Reworking Joe Hockey's infamous age of entitlement message with its notorious "lifters and leaners" dichotomy, Morrison believes too many people pay no tax effectively, and that the country is in danger of sleep-walking into economic distress because of a lack of imagination. And past political will.
And to that extent what he will do is start by cutting the dole. This is while the rich end o town still get to keep their superannuation perks. In other words, he is putting the poorest of Australians first into the firing line in a bid to fix the bottom line of the government. It's a novel idea if you don't really understand what that would mean, and it's an absurd idea if you do understand the ramification of such a course of action. Yet, this is the man.

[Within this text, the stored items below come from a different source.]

Relaxed structures: I-42d CuAlTe2(110) on R-3m KSmS2(10-14)

2 cells of CuAlTe2(110) on 3 of KSmS2(10-14), with [1-10] along [20-2-1]; the film is strained by +3.2% and +2.2% in the plane and −1.9% along its normal. The learned potential PET-MAD placed the film on the substrate, for up to three pairs of terminations. DFT then relaxed up to 6 Å on each side of the interface, with the rest of the substrate held and the rest of the film rigid, and the same atoms of each slab alone.

The interface (18 Al, 18 Cu, 21 K, 42 S, 21 Sm and 36 Te atoms), relaxed in r2SCAN+rVV10:
156
Lattice="0 8.6984 0 -12.343 0 0 0 0 51.2" pbc="T T F"
S -10.284 8.332 6.839
S -6.17 8.332 6.839
S -2.055 8.332 6.839
K -12.339 5.795 6.862
K -8.225 5.795 6.862
K -4.11 5.795 6.862
Sm -8.228 1.358 7.211
Sm -4.114 1.358 7.211
Sm 0 1.358 7.211
S -10.286 3.274 7.186
S -6.172 3.274 7.186
S -2.057 3.274 7.186
S -8.229 1.486 9.843
S -4.115 1.486 9.843
S -0.001 1.486 9.843
Sm -10.287 3.388 9.926
Sm -6.172 3.388 9.926
Sm -2.058 3.388 9.926
K -10.286 7.685 9.916
K -6.172 7.685 9.916
K -2.057 7.685 9.916
S -8.23 5.24 10.107
S -4.116 5.24 10.107
S -0.002 5.24 10.107
S -10.286 3.343 12.689
S -6.172 3.343 12.689
S -2.057 3.343 12.689
K -8.229 0.914 12.855
K -4.114 0.914 12.855
K 0 0.914 12.855
Sm -8.229 5.263 12.855
Sm -4.114 5.263 12.855
Sm 0 5.263 12.855
S -10.286 7.184 13.021
S -6.172 7.184 13.021
S -2.057 7.184 13.021
S -8.229 5.289 15.674
S -4.114 5.289 15.674
S 0 5.289 15.674
K -10.286 2.86 15.84
K -6.172 2.86 15.84
K -2.057 2.86 15.84
Sm -10.286 7.209 15.84
Sm -6.172 7.209 15.84
Sm -2.057 7.209 15.84
S -8.229 0.431 16.006
S -4.114 0.431 16.006
S 0 0.431 16.006
S -10.286 7.235 18.659
S -6.172 7.235 18.659
S -2.057 7.235 18.659
Sm -8.229 0.457 18.825
Sm -4.114 0.457 18.825
Sm 0 0.457 18.825
K -8.229 4.806 18.825
K -4.114 4.806 18.825
K 0 4.806 18.825
S -10.286 2.377 18.99
S -6.172 2.377 18.99
S -2.057 2.377 18.99
S -4.117 0.444 21.64
S -8.204 0.453 21.627
S -0.028 0.453 21.597
K -10.25 6.726 21.705
Sm -10.269 2.331 21.782
Sm -6.179 2.324 21.793
Sm -2.075 2.401 21.814
K -6.211 6.732 21.831
K -2.043 6.71 21.799
S -0.008 4.282 21.893
S -8.177 4.248 21.951
S -4.168 4.286 22.083
S -10.213 2.351 24.511
S -2.065 2.445 24.577
S -10.314 6.166 24.629
K -0.011 8.687 24.604
Sm -12.214 4.23 24.652
Sm -8.338 4.408 24.676
K -3.951 8.618 24.708
Sm -4.105 4.33 24.926
S -6.242 6.193 24.873
S -6.289 2.312 24.98
S -1.869 6.127 25.541
K -8.458 8.538 25.488
Cu -6.311 6.077 27.164
Al -6.139 2.081 27.337
Al -0.677 6.35 27.536
Te -11.345 8.348 27.607
Te -11.565 4.063 27.718
Te -5.085 8.4 27.712
Te -4.764 4.149 27.89
Cu -0.213 1.75 28.117
Te -8.148 1.869 29.266
Te -8.101 6.244 29.298
Al -9.642 4.073 29.539
Cu -9.6 8.371 29.506
Te -2.096 1.958 29.744
Te -2.034 6.289 29.791
Al -3.553 8.449 29.815
Cu -3.393 4.151 30.022
Cu -6.742 1.865 31.514
Al -6.665 6.243 31.609
Te -11.155 8.395 31.615
Al -0.35 1.885 31.722
Te -11.185 4.107 31.716
Cu -0.311 6.269 31.724
Te -5.219 4.009 31.767
Te -5.21 8.464 31.826
Te -8.159 1.928 33.732
Te -1.987 6.277 33.732
Te -1.998 1.862 33.815
Cu -9.66 4.066 33.776
Al -3.499 4.073 33.773
Te -8.169 6.212 33.815
Al -9.671 8.422 33.773
Cu -3.488 8.415 33.776
Te -11.253 4.037 35.821
Te -5.082 8.386 35.821
Al -6.585 1.898 35.863
Cu -0.402 1.893 35.855
Te -5.074 4.103 35.904
Cu -6.574 6.242 35.855
Al -0.414 6.247 35.863
Te -11.246 8.452 35.904
Te -1.987 1.928 37.906
Al -9.671 4.073 37.947
Te -8.159 6.277 37.906
Al -3.499 8.422 37.947
Te -8.169 1.862 37.989
Cu -3.488 4.066 37.95
Te -1.998 6.212 37.989
Cu -9.66 8.415 37.95
Al -0.431 1.873 40.038
Te -5.073 4.047 39.983
Te -11.298 4.098 40.042
Al -6.603 6.222 40.038
Te -11.245 8.396 39.983
Te -5.126 8.447 40.042
Cu -6.596 1.92 40.121
Cu -0.425 6.269 40.121
Te -2.043 1.869 42.125
Te -8.285 2.044 42.092
Al -3.468 4.119 42.103
Te -8.214 6.218 42.125
Te -2.113 6.393 42.092
Al -9.639 8.468 42.103
Cu -9.949 4.232 42.252
Cu -3.777 8.581 42.252
Al -6.065 1.749 43.414
Al -12.236 6.099 43.414
Cu -12.274 1.942 43.534
Cu -6.103 6.291 43.534
Te -5.017 4.028 44.196
Te -11.189 8.377 44.196
Te -11.22 4.04 44.467
Te -5.049 8.389 44.467

The strained slab of I-42d CuAlTe2(110) alone (18 Al, 18 Cu and 36 Te atoms), relaxed in r2SCAN+rVV10:
72
Lattice="0 8.6984 0 -12.343 0 0 0 0 30.24" pbc="T T F"
Te -5.04 4.115 6.528
Te -11.213 8.456 6.536
Te -11.218 4.086 6.774
Te -5.045 8.441 6.774
Cu -12.31 1.84 7.421
Cu -6.138 6.195 7.418
Al -6.064 2.044 7.564
Al -12.247 6.383 7.56
Cu -3.769 3.901 8.735
Cu -9.928 8.263 8.739
Te -2.058 1.911 8.849
Te -8.228 6.263 8.848
Te -8.284 1.744 8.888
Al -9.665 4.016 8.877
Te -2.119 6.087 8.891
Al -3.494 8.361 8.878
Cu -6.617 1.843 10.878
Te -5.137 4.013 10.931
Cu -0.446 6.194 10.877
Te -11.307 8.364 10.93
Al -0.451 1.892 10.952
Te -11.257 4.077 11.01
Al -6.623 6.241 10.952
Te -5.085 8.425 11.01
Te -8.173 1.892 13
Cu -9.674 4.03 13.045
Al -3.514 4.037 13.041
Te -2.001 6.241 13
Al -9.685 8.387 13.041
Cu -3.502 8.38 13.045
Te -2.012 1.827 13.083
Te -8.184 6.176 13.083
Al -6.599 1.862 15.131
Cu -0.416 1.857 15.124
Te -11.267 4.001 15.089
Cu -6.588 6.206 15.124
Al -0.428 6.211 15.131
Te -5.096 8.35 15.089
Te -5.088 4.067 15.172
Te -11.26 8.416 15.172
Te -2.001 1.892 17.174
Al -9.685 4.037 17.215
Cu -3.502 4.03 17.218
Te -8.173 6.241 17.174
Cu -9.674 8.38 17.218
Al -3.514 8.387 17.215
Te -8.184 1.827 17.257
Te -2.012 6.176 17.257
Al -0.446 1.837 19.306
Te -5.087 4.011 19.251
Te -11.312 4.063 19.311
Al -6.617 6.187 19.306
Te -11.259 8.36 19.251
Te -5.14 8.412 19.311
Cu -6.61 1.884 19.389
Cu -0.439 6.233 19.389
Te -2.057 1.833 21.393
Te -8.299 2.008 21.36
Al -3.482 4.083 21.371
Te -8.228 6.182 21.393
Te -2.127 6.357 21.36
Al -9.653 8.432 21.371
Cu -9.963 4.196 21.52
Cu -3.791 8.545 21.52
Al -6.079 1.714 22.682
Al -12.251 6.063 22.682
Cu -12.288 1.906 22.802
Cu -6.117 6.255 22.802
Te -5.031 3.992 23.464
Te -11.203 8.341 23.464
Te -11.234 4.004 23.735
Te -5.063 8.354 23.735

Just as a contrast, the previous Conservative PM of Britain David Cameron - he of the Brexit vote and other calamities such as austerity - once said during the GFC that one thing his government would not do would be to balance the books of the government on the backs of the poor. Whether he meant it or not, or was able to do as he stated or not, I do not know. However, as positioning statements go, it's a lot better than "lifters and leaners" or "Taxed and Taxed-nots". I guess if you're the party that insists on conserving the class system, it pays to show some class sometimes. Seeing that we live in a class-less society according to the blue bloods, it is not that surprising to find conservatives in this country show no class whatsoever.

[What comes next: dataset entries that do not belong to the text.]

Relaxed structures: Ba2CaWO6

A uniaxial stress strained Ba2CaWO6 along [001]. Positive strain is tensile. The atoms and the rest of the lattice relaxed, so that the only stress is the imposed one.

Ba2CaWO6 (C2/m), relaxed in r2SCAN (our DFT code):
{"group": "C2/m", "cell": {"a": 10.283, "b": 5.933, "c": 5.962, "beta": 125.35}, "sites": [["Ba", "4i", 0.2498, 0, 0.7488], ["Ca", "2a", 0, 0, 0], ["O", "4i", 0.228, 0.5, 0.7659], ["O", "8j", 0.0195, 0.2708, 0.2922], ["W", "2d", 0, 0.5, 0.5]]}

Ba2CaWO6 (C2/m), relaxed in LDA (VASP):
{"group": "C2/m", "cell": {"a": 10.119, "b": 5.834, "c": 5.893, "beta": 125.4}, "sites": [["Ba", "4i", 0.2497, 0, 0.7474], ["Ca", "2a", 0, 0, 0], ["O", "4i", 0.2299, 0.5, 0.7816], ["O", "8j", 0.0272, 0.2678, 0.2986], ["W", "2d", 0, 0.5, 0.5]]}

Ba2CaWO6 (C2/m), relaxed in rev-vdW-DF2 (CP2K):
{"group": "C2/m", "cell": {"a": 10.334, "b": 5.967, "c": 5.972, "beta": 125.29}, "sites": [["Ba", "4i", 0.25, 0, 0.7499], ["Ca", "2a", 0, 0, 0], ["O", "4i", 0.2285, 0.5, 0.7434], ["O", "8j", 0.0075, 0.2715, 0.2793], ["W", "2d", 0, 0.5, 0.5]]}

Ba2CaWO6 (C2/m), -2% uniaxial strain along [001], relaxed in r2SCAN (our DFT code):
{"group": "C2/m", "cell": {"a": 10.244, "b": 5.981, "c": 5.843, "beta": 124.7}, "sites": [["Ba", "4i", 0.2493, 0.5, 0.2515], ["Ca", "2a", 0, 0, 0], ["O", "4i", 0.2279, 0.5, 0.7594], ["O", "8j", 0.0165, 0.2725, 0.2858], ["W", "2d", 0, 0.5, 0.5]]}

Ba2CaWO6 (C2/m), -2% uniaxial strain along [001], relaxed in PBEsol (our DFT code):
{"group": "C2/m", "cell": {"a": 10.17, "b": 5.938, "c": 5.82, "beta": 124.7}, "sites": [["Ba", "4i", 0.2496, 0.5, 0.2536], ["Ca", "2a", 0, 0, 0], ["O", "4i", 0.2283, 0.5, 0.774], ["O", "8j", 0.0245, 0.2711, 0.2938], ["W", "2d", 0, 0.5, 0.5]]}

Ba2CaWO6 (C2/m), -2% uniaxial strain along [001], relaxed in LDA (VASP):
{"group": "C2/m", "cell": {"a": 10.082, "b": 5.885, "c": 5.776, "beta": 124.74}, "sites": [["Ba", "4i", 0.2499, 0.5, 0.2539], ["Ca", "2a", 0, 0, 0], ["O", "4i", 0.2298, 0.5, 0.7768], ["O", "8j", 0.0253, 0.2695, 0.2933], ["W", "2d", 0, 0.5, 0.5]]}

Ba2CaWO6 (C2/m), -2% uniaxial strain along [001], relaxed in rev-vdW-DF2 (CP2K):
{"group": "C2/m", "cell": {"a": 10.291, "b": 6.007, "c": 5.852, "beta": 124.62}, "sites": [["Ba", "4i", 0.2494, 0.5, 0.2501], ["Ca", "2a", 0, 0, 0], ["O", "4i", 0.2281, 0.5, 0.7387], ["O", "8j", 0.0058, 0.2727, 0.2748], ["W", "2d", 0, 0.5, 0.5]]}

Ba2CaWO6 (C2/m), -1% uniaxial strain along [001], relaxed in r2SCAN (our DFT code):
{"group": "C2/m", "cell": {"a": 10.263, "b": 5.956, "c": 5.903, "beta": 125.02}, "sites": [["Ba", "4i", 0.2498, 0.5, 0.2515], ["Ca", "2a", 0, 0, 0], ["O", "4i", 0.2279, 0.5, 0.7632], ["O", "8j", 0.0183, 0.2716, 0.2894], ["W", "2d", 0, 0.5, 0.5]]}

Ba2CaWO6 (C2/m), -1% uniaxial strain along [001], relaxed in PBEsol (our DFT code):
{"group": "C2/m", "cell": {"a": 10.188, "b": 5.913, "c": 5.879, "beta": 125.03}, "sites": [["Ba", "4i", 0.25, 0.5, 0.2533], ["Ca", "2a", 0, 0, 0], ["O", "4i", 0.2283, 0.5, 0.7765], ["O", "8j", 0.0256, 0.2702, 0.2966], ["W", "2d", 0, 0.5, 0.5]]}

Ba2CaWO6 (C2/m), -1% uniaxial strain along [001], relaxed in LDA (VASP):
{"group": "C2/m", "cell": {"a": 10.1, "b": 5.859, "c": 5.835, "beta": 125.07}, "sites": [["Ba", "4i", 0.2499, 0, 0.7467], ["Ca", "2a", 0, 0, 0], ["O", "4i", 0.2298, 0.5, 0.7794], ["O", "8j", 0.0264, 0.2686, 0.2961], ["W", "2d", 0, 0.5, 0.5]]}

Ba2CaWO6 (C2/m), -1% uniaxial strain along [001], relaxed in rev-vdW-DF2 (CP2K):
{"group": "C2/m", "cell": {"a": 10.311, "b": 5.987, "c": 5.912, "beta": 124.95}, "sites": [["Ba", "4i", 0.2497, 0.5, 0.2501], ["Ca", "2a", 0, 0, 0], ["O", "4i", 0.2284, 0.5, 0.7414], ["O", "8j", 0.0069, 0.2721, 0.2773], ["W", "2d", 0, 0.5, 0.5]]}

Ba2CaWO6 (C2/m), +1% uniaxial strain along [001], relaxed in r2SCAN (our DFT code):
{"group": "C2/m", "cell": {"a": 10.302, "b": 5.912, "c": 6.022, "beta": 125.67}, "sites": [["Ba", "4i", 0.2493, 0, 0.749], ["Ca", "2a", 0, 0, 0], ["O", "4i", 0.2281, 0.5, 0.7682], ["O", "8j", 0.0205, 0.2701, 0.2949], ["W", "2d", 0, 0.5, 0.5]]}

Ba2CaWO6 (C2/m), +1% uniaxial strain along [001], relaxed in PBEsol (our DFT code):
{"group": "C2/m", "cell": {"a": 10.225, "b": 5.866, "c": 5.998, "beta": 125.68}, "sites": [["Ba", "4i", 0.2491, 0, 0.7475], ["Ca", "2a", 0, 0, 0], ["O", "4i", 0.2285, 0.5, 0.7808], ["O", "8j", 0.0274, 0.2686, 0.3017], ["W", "2d", 0, 0.5, 0.5]]}

Ba2CaWO6 (C2/m), +1% uniaxial strain along [001], relaxed in LDA (VASP):
{"group": "C2/m", "cell": {"a": 10.138, "b": 5.811, "c": 5.953, "beta": 125.72}, "sites": [["Ba", "4i", 0.2495, 0, 0.7481], ["Ca", "2a", 0, 0, 0], ["O", "4i", 0.23, 0.5, 0.7837], ["O", "8j", 0.0281, 0.267, 0.3011], ["W", "2d", 0, 0.5, 0.5]]}

Ba2CaWO6 (C2/m), +1% uniaxial strain along [001], relaxed in rev-vdW-DF2 (CP2K):
{"group": "C2/m", "cell": {"a": 10.355, "b": 5.947, "c": 6.032, "beta": 125.6}, "sites": [["Ba", "4i", 0.2496, 0, 0.749], ["Ca", "2a", 0, 0, 0], ["O", "4i", 0.2286, 0.5, 0.7108], ["O", "8j", 0.0087, 0.2709, 0.7355], ["W", "2d", 0, 0.5, 0.5]]}

Ba2CaWO6 (C2/m), +2% uniaxial strain along [001], relaxed in r2SCAN (our DFT code):
{"group": "C2/m", "cell": {"a": 10.324, "b": 5.892, "c": 6.081, "beta": 126.01}, "sites": [["Ba", "4i", 0.2488, 0, 0.7493], ["Ca", "2a", 0, 0, 0], ["O", "4i", 0.2282, 0.5, 0.7702], ["O", "8j", 0.0213, 0.2693, 0.2974], ["W", "2d", 0, 0.5, 0.5]]}

Ba2CaWO6 (C2/m), +2% uniaxial strain along [001], relaxed in PBEsol (our DFT code):
{"group": "C2/m", "cell": {"a": 10.246, "b": 5.845, "c": 6.057, "beta": 126.0}, "sites": [["Ba", "4i", 0.2486, 0, 0.7479], ["Ca", "2a", 0, 0, 0], ["O", "4i", 0.2286, 0.5, 0.7823], ["O", "8j", 0.0279, 0.2678, 0.3039], ["W", "2d", 0, 0.5, 0.5]]}

Ba2CaWO6 (C2/m), +2% uniaxial strain along [001], relaxed in LDA (VASP):
{"group": "C2/m", "cell": {"a": 10.158, "b": 5.789, "c": 6.012, "beta": 126.05}, "sites": [["Ba", "4i", 0.2493, 0, 0.7488], ["Ca", "2a", 0, 0, 0], ["O", "4i", 0.2301, 0.5, 0.7852], ["O", "8j", 0.0287, 0.2663, 0.3033], ["W", "2d", 0, 0.5, 0.5]]}

Ba2CaWO6 (C2/m), +2% uniaxial strain along [001], relaxed in rev-vdW-DF2 (CP2K):
{"group": "C2/m", "cell": {"a": 10.379, "b": 5.924, "c": 6.091, "beta": 125.94}, "sites": [["Ba", "4i", 0.249, 0, 0.748], ["Ca", "2a", 0, 0, 0], ["O", "4i", 0.2285, 0.5, 0.7016], ["O", "8j", 0.0132, 0.2698, 0.7379], ["W", "2d", 0, 0.5, 0.5]]}

Ba2CaWO6 (C2/m), +2% uniaxial strain along [001], other dimensions held, relaxed in r2SCAN (our DFT code):
{"group": "C2/m", "cell": {"a": 10.352, "b": 5.934, "c": 6.081, "beta": 125.89}, "sites": [["Ba", "4i", 0.2487, 0, 0.7488], ["Ca", "2a", 0, 0, 0], ["O", "4i", 0.2277, 0.5, 0.7689], ["O", "8j", 0.021, 0.2703, 0.2969], ["W", "2d", 0, 0.5, 0.5]]}

Ba2CaWO6 (C2/m), +2% uniaxial strain along [001], other dimensions held, relaxed in PBEsol (our DFT code):
{"group": "C2/m", "cell": {"a": 10.275, "b": 5.889, "c": 6.057, "beta": 125.89}, "sites": [["Ba", "4i", 0.2486, 0, 0.7474], ["Ca", "2a", 0, 0, 0], ["O", "4i", 0.2281, 0.5, 0.781], ["O", "8j", 0.0276, 0.2689, 0.3034], ["W", "2d", 0, 0.5, 0.5]]}

Ba2CaWO6 (C2/m), +2% uniaxial strain along [001], other dimensions held, relaxed in LDA (VASP):
{"group": "C2/m", "cell": {"a": 10.187, "b": 5.834, "c": 6.012, "beta": 125.93}, "sites": [["Ba", "4i", 0.249, 0, 0.748], ["Ca", "2a", 0, 0, 0], ["O", "4i", 0.2296, 0.5, 0.7839], ["O", "8j", 0.0283, 0.2673, 0.3027], ["W", "2d", 0, 0.5, 0.5]]}

Ba2CaWO6 (C2/m), +2% uniaxial strain along [001], other dimensions held, relaxed in rev-vdW-DF2 (CP2K):
{"group": "C2/m", "cell": {"a": 10.403, "b": 5.967, "c": 6.091, "beta": 125.83}, "sites": [["Ba", "4i", 0.2492, 0, 0.7501], ["Ca", "2a", 0, 0, 0], ["O", "4i", 0.2283, 0.5, 0.7491], ["O", "8j", 0.0099, 0.2711, 0.2846], ["W", "2d", 0, 0.5, 0.5]]}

For whatever it's worth, this pic was doing the rounds from Get Up!:


He Doesn't Understand The Problem

On a related topic, there's this interesting defence of the Prime Minister's $5 for the homeless person.
This week the Prime Minister spoke with a homeless guy in Melbourne and put $5 in his begging cup. Our mainstream media followed accusations that the PM was "stingy". This story – and picture of the Malcolm and the man with his cup – was reported around the country and was even reported in the New York Times. Now I never tell anyone to vote for any political party and I don't mind when people criticise government policy or lack thereof, but to call Malcolm Turnbull "stingy" is an outrage.
I don't know if it is an outrage. His government just cut $4.00 per week of dole money. If you looked at the $5 charity, it's like he's giving one person a one-off compensation for a shitty cut to benefits while he gives the middle finger to the rest. It's not that the Prime Minister is stingy so much as he doesn't understand that he's part of the problem that keeps the man homeless and on the street.
Malcolm has been here many times, sometimes with cameras and many times without. As the Bible says, good deeds should be in secret. 
He's put on an apron or sometimes just sat and spoken with homeless people in our community. Many times since those days when we were on the brink, the Turnbulls have helped us with breathtaking generosity. 
I happen to know that the help we've received is just the tip of their charitable iceberg. "Stingy" is not a word I'd ever use to describe our PM. 
Imagine the story in the media if the PM had put $100 in the cup? Our culture will be crippled and miserable when we become incapable of seeing an act of compassion.
It would still be myopic of the prime Minister tithing he's doing any good. It's pretty simple. He's the Prime Minister - he should be able to devise policy so there is minimal level housing available to the homeless, if people's homelessness really worried him. And if he can't it can only because he's too stupid or too incompetent or too unwilling to do just that; honestly the problem isn't whether the Prime Minister is stingy or not.

Gosh you know what? You never used to see homeless people in Sydney before '96. Certainly not in the numbers we're seeing today. People could be down and out and downright unemployable but the dole was there to make sure they could afford a place to live. It's not surprising that since John Howard won in 1996, Australia has somehow managed to create a class of misery out there all the while enjoying 20-odd years of economic growth. It just doesn't make sense that this is what has become of our nation. This is all a product of Neo-Liberalism.